Ask just about anyone how they're doing on a Monday and they'll say, "Oh, you know, it's Monday." A slightly more optimistic person may put it this way, "Pretty good for a Monday." Why doesn't anyone claim Monday as the best day of the week--or at least feel more tolerant of them? Here's why:
Mondays suck only because you think they do.
We condition our brains to drive our thoughts and beliefs based on our life experiences. Others can condition the way we think and somewhere along the line, somebody spread the belief that Mondays suck. You've heard people bash Mondays for most of your working life. You've told yourself there's nothing good about the dreaded day and that it's the hardest day of the week. In reality, time studies show that people are not more depressed on Mondays than they are on Tuesday, Wednesday, or Thursday. It's that we hold Friday, the day we get to leave our work woes behind, in such high esteem that no other day can compare.

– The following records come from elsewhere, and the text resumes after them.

Calculated properties

Q: What does SevenNet-l3i5 (machine-learned potential) give for HfTiMo2O10 (P-1) (+1.6% uniaxial strain along [001])?
A: The average volume per atom is 17 Å³/atom.

Task: estimate the PET-OMat-S+D3(BJ) (machine-learned potential) result for hexagonal N (nitrogen) (#194) (-1% (0001) biaxial strain).
Answer: average volume per atom 22 Å³/atom

Q: What does DFT-PBEsol give for monoclinic ordered Hf0.5Zr0.25Ti0.25O2 (#12)?
A: The average volume per atom is 12 Å³/atom.

Q: What does DFT-PBEsol give for CuZrF6 (P21/c)?
A: The average volume per atom is 14 Å³/atom.

Task: estimate the PET-OMat-S (machine-learned potential) result for hexagonal indium gallium sulfide (InGaS3) (#169).
Answer: average volume per atom 25 Å³/atom

Task: estimate the DFT-r2SCAN result for Gd2S3-type Sc2O3 (Pnma).
Answer: average volume per atom 10 Å³/atom
Experiment gives Sc2O3 (Ia-3) a volume of 11.80 Å³/atom (diffraction).

Q: What does DFT-PBEsol give for monoclinic hafnium zirconium platinum arsenide (HfZr2Pt4As4) (#6)?
A: The average volume per atom is 18 Å³/atom.

Q: What does DFT-PBEsol give for monoclinic ordered Hf0.5Ti0.5TaO4 (#10) (P = 2.5 GPa) (remark: doubtful)?
A: The average volume per atom is 11 Å³/atom.

Task: estimate the GFN1-xTB (tight binding) result for PtPd7 (Cmmm).
Answer: average volume per atom 16 Å³/atom

Task: estimate the DFT-r2SCAN result for monoclinic Mg-Au-Zn compound MgAu2Zn6 (#12).
Answer: average volume per atom 16 Å³/atom

Q: What does DFT-PBEsol give for orthorhombic U-Cu compound UCu2 (#63)?
A: The average volume per atom is 16 Å³/atom.

Task: estimate the MACE-MPA-0 (machine-learned potential) result for Bi2RuTiO6 (C2/m).
Answer: average volume per atom 13 Å³/atom

Q: What does DFT-HSE06 give for trigonal Ni-Cu-Al compound Ni3CuAl2 (#156) (+2.4% (11-20) biaxial strain)?
A: The average volume per atom is 12 Å³/atom.

Q: What does MACE-MPA-0 (machine-learned potential) give for tetragonal La-Mn-Ti-Pb compound LaMnTiPb2 (#119) (remark: not the ground state)?
A: The average volume per atom is 25 Å³/atom.

Q: What does PET-OMat-S (machine-learned potential) give for tetragonal lead cadmium selenide (Pb3CdSe4) (#139) (ordered variant in I4mm)?
A: The average volume per atom is 29 Å³/atom.

Task: estimate the DFT-PBEsol result for hexagonal Mn-Sn compound Mn3Sn (#194).
Answer: average volume per atom 13 Å³/atom

Task: estimate the DFT-PBEsol result for tetragonal CdIn2O4 (cadmium indate) (#111).
Answer: average volume per atom 17 Å³/atom
As measured, CdIn2O4 (Fd-3m) has a volume of 13.75 Å³/atom (diffraction).

Task: estimate the DFT-HSE06 result for cubic lead aluminum bismuth oxide (Pb2AlBiO6) (#225).
Answer: average volume per atom 13 Å³/atom

Task: estimate the DFT-PBEsol result for LaYAl2O6 (Imm2).
Answer: average volume per atom 10 Å³/atom

Q: What does DFT (LDA) give for monoclinic C2 Cu1 N2 Se2 (#12) (P = 0.5 GPa)?
A: The average volume per atom is 16 Å³/atom.

Q: What does PET-OMat-S (machine-learned potential) give for monoclinic ordered Zr0.5Ti0.5PdSi2 (#6) (+1.5% (001) biaxial strain)?
A: The average volume per atom is 16 Å³/atom.

Task: estimate the DFT-r2SCAN result for In5P2Bi2Sb (C2) (-1.5% biaxial strain in the (001) plane).
Answer: average volume per atom 32 Å³/atom

Task: estimate the DFT-r2SCAN result for tetragonal barium scandium lead oxide (Ba6ScPbO2) (#123) (P4/mmm ordered phase, 33% dissimilar pairs).
Answer: average volume per atom 35 Å³/atom

Q: What does DFT (LDA) give for trigonal Ir-Cu-Al compound Ir2Cu3Al3 (#156) (+0.5% (0001) biaxial strain)?
A: The average volume per atom is 14 Å³/atom.

Task: estimate the PET-OMat-S (machine-learned potential) result for monoclinic iron nickel selenide (FeNiSe4) (#14).
Answer: average volume per atom 17 Å³/atom

Q: What does SCAN+rVV10 give for tetragonal calcium niobium oxide (Ca2NbO4) (#139)?
A: The average volume per atom is 13 Å³/atom.

Q: What does r²SCAN+rVV10 give for monoclinic ordered CrBr3.5Cl0.5 (#8)?
A: The average volume per atom is 28 Å³/atom.

Task: estimate the DFT-PBEsol result for tetragonal Ba1 Ca1 Co1 Mn1 O5 (#139) (-1% [001] uniaxial strain) (remark: doubtful).
Answer: average volume per atom 12 Å³/atom

Q: What does DFT-PBEsol give for tetragonal S1 Se1 Zr1 (#115) (+0.5% [100] uniaxial strain)?
A: The average volume per atom is 24 Å³/atom.

Q: What does r²SCAN+rVV10 give for trigonal Pt3 Se5 Te3 V1 (#156)?
A: The average volume per atom is 22 Å³/atom.

Task: estimate the DFT-HSE06 result for CaRh3Ge2 (P6/mmm).
Answer: average volume per atom 17 Å³/atom

Q: What does DFT-PBEsol give for NaUO3 (Pm-3m)?
A: The average volume per atom is 15 Å³/atom.
In experiments on NaUO3 (Pnma), the volume is 14.11 Å³/atom (diffraction).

monoclinic NaLa(SeO3)2 in P2_1/c by r²SCAN → nearest-neighbour bond length d(Se–O) 1.69 Å, nearest-neighbour bond length d(Na–O) 2.30 Å, nearest-neighbour bond length d(La–O) 2.47 Å
CuCrS2 in P3m1 by r²SCAN + spin-orbit coupling → magnetocrystalline anisotropy K -0.28 MJ/m³, magnetocrystalline anisotropy energy -0.12 meV per magnetic atom
ZnNiCrO4 in Imma by HSE06 → theoretical energy band gap 0.16 eV
monoclinic Ag2SbPS4 in Cm by r²SCAN → stiffness coefficient c44 0.5 GPa, stiffness coefficient c55 10.1 GPa, stiffness coefficient c66 13.3 GPa, stiffness coefficient c15 5.6 GPa, stiffness coefficient c25 1.2 GPa, stiffness coefficient c35 -4.1 GPa
tetragonal La2Au3Zn4Ga in P-4m2 by r²SCAN → reflectivity at 450 nm 48 %, reflectivity at 550 nm 59 %, reflectivity at 633 nm 63 %, reflectivity at 650 nm 63 %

Change your mind about Mondays, they've never really done anything wrong to you. When you find yourself thinking negatively about the day, question your thought process. What's really going on? Beyond being tired from the weekend or convincing yourself that you have nothing to look forward to for the next nine hours, Monday is just like any other day.
You caught up on your sleep.
Sleepy Sunday mornings are the best, but they wreak havoc on your circadian rhythms. According to scientists, paying off your "sleep debt" over the weekend totally throws off your body clock. By midweek, the fatigue begins to wane, so we stay up later, thus perpetuating the pattern of not enough sleep/too much sleep. When you add those late-night weekend outings your body becomes really confused.
Throughout the week be as consistent with your bedtime and waking time as possible. And when you do stay out late on Saturday night replenish your energy by taking a short afternoon nap rather than sleeping in an extra two hours the next day. According to sleep experts, short, early-to-mid afternoon naps are less disruptive to our circadian rhythms. Even better, to go to bed just a little early for a few nights, rather than sleep in or nap for long periods of time. These are short-term solutions; the best-case-scenario is to stay on a schedule.
You don't see Mondays as anything special.
People view Mondays as the villain, the theft of fun and relaxation. Why can't Mondays be fun too? I always schedule something special on Mondays: a girl's night out or an early morning coffee date with a friend.
There's no rule against going to the movies on a Monday evening or spending lunchtime in the park. Extend the weekend fun, there's really no reason for it to stop.
You set yourself up for an exhausting day.
Who schedules meetings and stressful work commitments on a Friday? Pretty much no one. So, we pile it all on for Monday. "Let's meet first-thing Monday morning." Don't do this to yourself. When you wake up in the morning, images of that dreadful thing you have to do at 8:00 AM hit your brain immediately. At the very least, schedule the stressful stuff for later in the day. Even better, stack it on Tuesday, Wednesday, or Thursday.
You launch into a big challenge.
Beginning an exercise regime, starting a new diet, committing to new routines and productivity tools. Monday is often our designated day to launch a new commitment, but it's just another day on the calendar. Why not start your diet on Wednesday? Avoid adding extra stress by taking on a huge challenge on a Monday.
Your weekend diet was atrocious.
Splurge a little on the weekend but notice how you feel on Monday morning when you've overdone it. Drinking results in dehydration. Too much fun in the sun without increasing your water consumption will do the same. And what did those barbecued ribs and Sunday morning bagels and cream cheese do to your body?
Eating junk food in moderation is fine, according to many experts. Just don't neglect to eat your greens and other good stuff too. Drink extra water before, during, and after the consumption of alcohol. Don't stray ridiculously far from your normal eating and drinking patterns and then place the blame on Monday when you feel like, well, you know.
You hate your job.
In the US, approximately 100 million full-time employees aren't engaged at work, that's an insane number at 51 percent. Disengaged employees have no real connection to their job and may go so far as to say they hate their jobs.
The transition from a temporary escape from reality back to the harsh reality of feeling stuck in a job you hate can trigger feelings of depression and anxiety. The answer to this one is clear: it's time to move on.
Lighten up on your judgment of Mondays and Monday will lighten up on you. Take a look at your schedule now and add something wonderfully playful to brighten up your day.